The forum was created in 2013 and it is a key follow up to the previously held EU refining roundtable. 

EU Refining fitness check

As part of its better regulation policy the Commission initiated a programme for Regulatory Fitness and Performance (REFIT) in 2012. This is a continuous process, affecting the whole policy cycle – from the design of a piece of legislation to implementation, enforcement, evaluation and, where justified, revision.
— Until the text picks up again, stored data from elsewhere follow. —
{"formula": "low cristobalite (silicon dioxide)", "xc": "r2SCAN meta-GGA", "density [g/cm³]": 2.31, "energy above competing phases [meV/atom]": 7, "cohesive energy [eV/atom]": 6.46, "experiment": "density = 2.26 g/cm³ (cristobalite, X-ray density, phase in fly ash sintered at 1200 C, X-ray diffraction), cohesive energy = 1855.3 kJ/mol (α-cristobalite, 298 K, enthalpy of atomisation from thermochemical data)"}
{"formula": "Be₂Ti₄O", "sg": "No. 227", "xc": "r2SCAN meta-GGA", "volume [Å³/atom]": 12.4}
{"formula": "TaGaZn₂N₄", "sg": "No. 121", "xc": "DD-RSH-CAM with spin-orbit coupling", "calculated excess of the least direct gap over the band gap by DD-RSH-CAM [eV]": 0.15}
{"formula": "B1 LiF(100)/tetragonal BaO₂(001) heterointerface, fit 2", "xc": "r²SCAN+rVV10 with HSE06 band edges", "valence offset (film less substrate) [eV]": -4.34, "conduction offset (film less substrate) [eV]": 3.65}
{"formula": "cubic ScAl₃(100) on top of tetragonal ZnF₂(110)", "xc": "r²SCAN+rVV10 with HSE06 band edges", "remark": "this method failed a lab check: a barrier's change between two metals on one substrate", "electron barrier [eV]": 1.18, "hole barrier [eV]": 4.97}
{"formula": "tetragonal ZnF₂(100)/monoclinic NiWO₄(010) heterointerface", "xc": "r²SCAN+rVV10 with HSE06 band edges", "valence offset (film less substrate) [eV]": -2.66, "conduction offset (film less substrate) [eV]": -0.395}
{"formula": "perovskite-type YRh3B", "sg": "Pm-3m", "xc": "r2SCAN meta-GGA", "bulk modulus [GPa]": 193}
{"formula": "P41212 SiO2(100) on Pbam PbZrO3(100)", "xc": "r²SCAN+rVV10 with HSE06 band edges", "valence offset (film less substrate) [eV]": -3.80, "conduction offset (film less substrate) [eV]": 0.224}
{"formula": "bilayer with Mo₀.₇₅W₀.₂₅Se₂ on top of MoSSe", "xc": "r²SCAN+rVV10 with HSE06 band edges", "electron barrier from the lower sheet into the upper [eV]": -0.0901}
{"formula": "tetragonal Zr₂Si(101) on top of hexagonal ZnO(10-10)", "xc": "r²SCAN+rVV10", "shortest distance across [Å]": 2.04, "interface dipole [eV]": -1.07}
{"formula": "4H-SiC/amorphous La₀.₆Al₀.₄O₁.₂₉N₀.₁₄ interface", "xc": "r²SCAN with hybrid band edges", "remark": "a learned potential made the glass; this method failed a lab check: barrier for electrons", "electron barrier [eV]": 0.584}
{"formula": "Hf₂CdCaO₆", "sg": "No. 148", "case": "partner: Ru(0001)", "xc": "r²SCAN with HSE06's edges", "Schottky barrier for electrons against Ru(0001) by r2SCAN with HSE06's edges [eV]": 3.04, "Schottky barrier for holes against Ru(0001) by r2SCAN with HSE06's edges [eV]": 2.14}
{"formula": "Tl(0001)–ML MoTe₂ interface", "xc": "r²SCAN+rVV10 with HSE06 band edges", "remark": "this method failed a lab check: a barrier's change between two contacts, against spectra", "electron barrier [eV]": 0.404, "hole barrier [eV]": 0.972}
{"formula": "orthorhombic CaTiO₃(100)/cubic Y₂O₃(110) heterointerface", "xc": "r²SCAN+rVV10 with HSE06 band edges", "valence offset (film less substrate) [eV]": -1.02, "conduction offset (film less substrate) [eV]": -2.78}
{"formula": "Al₃InN₄", "sg": "No. 31", "xc": "r²SCAN+rVV10", "energy of formation [eV/atom]": -1.28}
{"formula": "tetragonal BiOF(001) on top of tetragonal WO₃(001)", "xc": "r²SCAN+rVV10", "work of separation [J/m²]": 0.296, "shortest distance across [Å]": 2.67, "interface dipole [eV]": 0.155}
{"formula": "TiAl/ZnTe(110) interface", "xc": "r²SCAN with HSE06 band edges", "remark": "this method failed a lab check: a barrier's change between two contacts on one III–V crystal; this method failed a lab check: a barrier's change between two nitrides or other such compounds on Si or Ge", "electron barrier [eV]": 1.10, "hole barrier [eV]": 0.864}
{"formula": "TiSi₂(010) (Cmcm) on top of cubic SrTiO₃(100)", "xc": "r²SCAN+rVV10", "remark": "this method failed a lab check: work of separation", "work of separation [J/m²]": 1.86}
{"formula": "hexagonal LaZn₅(10-10) on top of cubic Ge(110)", "xc": "r²SCAN+rVV10 with HSE06 band edges", "remark": "this method failed a lab check: a barrier's change between two metals on one substrate", "electron barrier [eV]": 0.665, "hole barrier [eV]": 0.00590}
{"formula": "tetragonal MgF₂(110)/hexagonal CdS(10-10) heterointerface", "xc": "r²SCAN+rVV10 with HSE06 band edges", "valence offset (film less substrate) [eV]": -4.11, "conduction offset (film less substrate) [eV]": 3.33}
{"formula": "orthorhombic MgSiN₂(010)/rhombohedral Ga₂O₃(01-12) heterointerface", "xc": "r²SCAN+rVV10 with HSE06 band edges", "valence offset (film less substrate) [eV]": 0.895, "conduction offset (film less substrate) [eV]": 1.85}
{"formula": "monoclinic HfO₂(11-1)/monoclinic ZrO₂(11-1) heterointerface", "xc": "r²SCAN+rVV10 with HSE06 band edges", "valence offset (film less substrate) [eV]": 0.0312, "conduction offset (film less substrate) [eV]": 0.495}
{"formula": "orthorhombic InBr(010)/matlockite-type BaHBr(001) heterointerface", "xc": "r²SCAN+rVV10 with HSE06 band edges", "valence offset (film less substrate) [eV]": 1.53, "conduction offset (film less substrate) [eV]": -1.24}
{"formula": "body-centered cubic Ta(110) on top of cubic CdF₂(111)", "xc": "r²SCAN+rVV10", "remark": "this method failed a lab check: work of separation", "work of separation [J/m²]": 2.28}
{"formula": "MoSTe on MoTeS", "xc": "HSE06 with r²SCAN's spin-orbit shift", "remark": "unreliable, as it has next to no gap", "calculated lower sheet's gap [eV]": 1.49, "calculated upper sheet's gap [eV]": 1.49}
{"formula": "IrOsEr", "sg": "No. 74", "case": "(100)-oriented surface", "xc": "r2SCAN meta-GGA", "surface energy [J/m2]": 2.36}
{"formula": "P6/mmm LaZn5(11-21) on F-43m BeS(100)", "xc": "r²SCAN+rVV10 with HSE06 band edges", "remark": "this method failed a lab check: a barrier's change between two metals on one substrate", "electron barrier [eV]": 1.76, "hole barrier [eV]": 2.32}
{"formula": "monoclinic HfO₂(11-1)/monoclinic La₂SiO₅(010) heterointerface", "xc": "r²SCAN+rVV10 with HSE06 band edges", "valence offset (film less substrate) [eV]": 0.181, "conduction offset (film less substrate) [eV]": -0.396}
{"formula": "hexagonal BeO(10-10)/tetragonal Si₃Ge(210) [diamond structure (310)] heterointerface", "xc": "r²SCAN+rVV10 with HSE06 band edges", "valence offset (film less substrate) [eV]": -3.77, "conduction offset (film less substrate) [eV]": 5.00}
{"formula": "trigonal Ti₃O(0001) on top of cubic GaSb(111)A", "xc": "r²SCAN+rVV10 with HSE06 band edges", "remark": "this method failed a lab check: a barrier's change between two metals on one substrate", "electron barrier [eV]": 0.370, "hole barrier [eV]": 0.244}
{"formula": "rhombohedral KBrO₃(11-20)/orthorhombic K₂PtS₂(011) heterointerface", "xc": "r²SCAN+rVV10 with HSE06 band edges", "valence offset (film less substrate) [eV]": -3.84, "conduction offset (film less substrate) [eV]": -1.46}
{"formula": "ZrSiSe–ML InSe interface", "xc": "r²SCAN+rVV10 with HSE06 band edges", "remark": "this method failed a lab check: a barrier's change between two contacts, against spectra", "electron barrier [eV]": 0.812, "hole barrier [eV]": 1.60}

One of the actions possible under REFIT is a ‘Fitness Check’ which provides an evidence-based critical analysis of whether EU actions are proportionate to their objectives and delivering as expected. A fitness check pays particular attention to identifying any synergies (e.g. improved performance, simplification, lower costs, reduced burdens) or inefficiencies (e.g. excessive burdens, overlaps, gaps, inconsistencies and/or obsolete measures) within the group of measures which may have appeared over time, and help to identify the cumulative impact of the interventions covered, covering both costs and benefits.

The oil refining fitness check evaluated how the EU petroleum refining sector is affected by ten of the most relevant pieces of EU legislation in the fields of environment, climate action, taxation and energy. The analysis covered a wide range of important aspects including five key evaluation criteria (effectiveness, efficiency, coherence, relevance and EU added value). Consideration was also given to the sector’s competitiveness position from 2000 to 2012 and issues, such as excessive regulatory burden, overlaps, gaps inconsistencies or obsolete measures.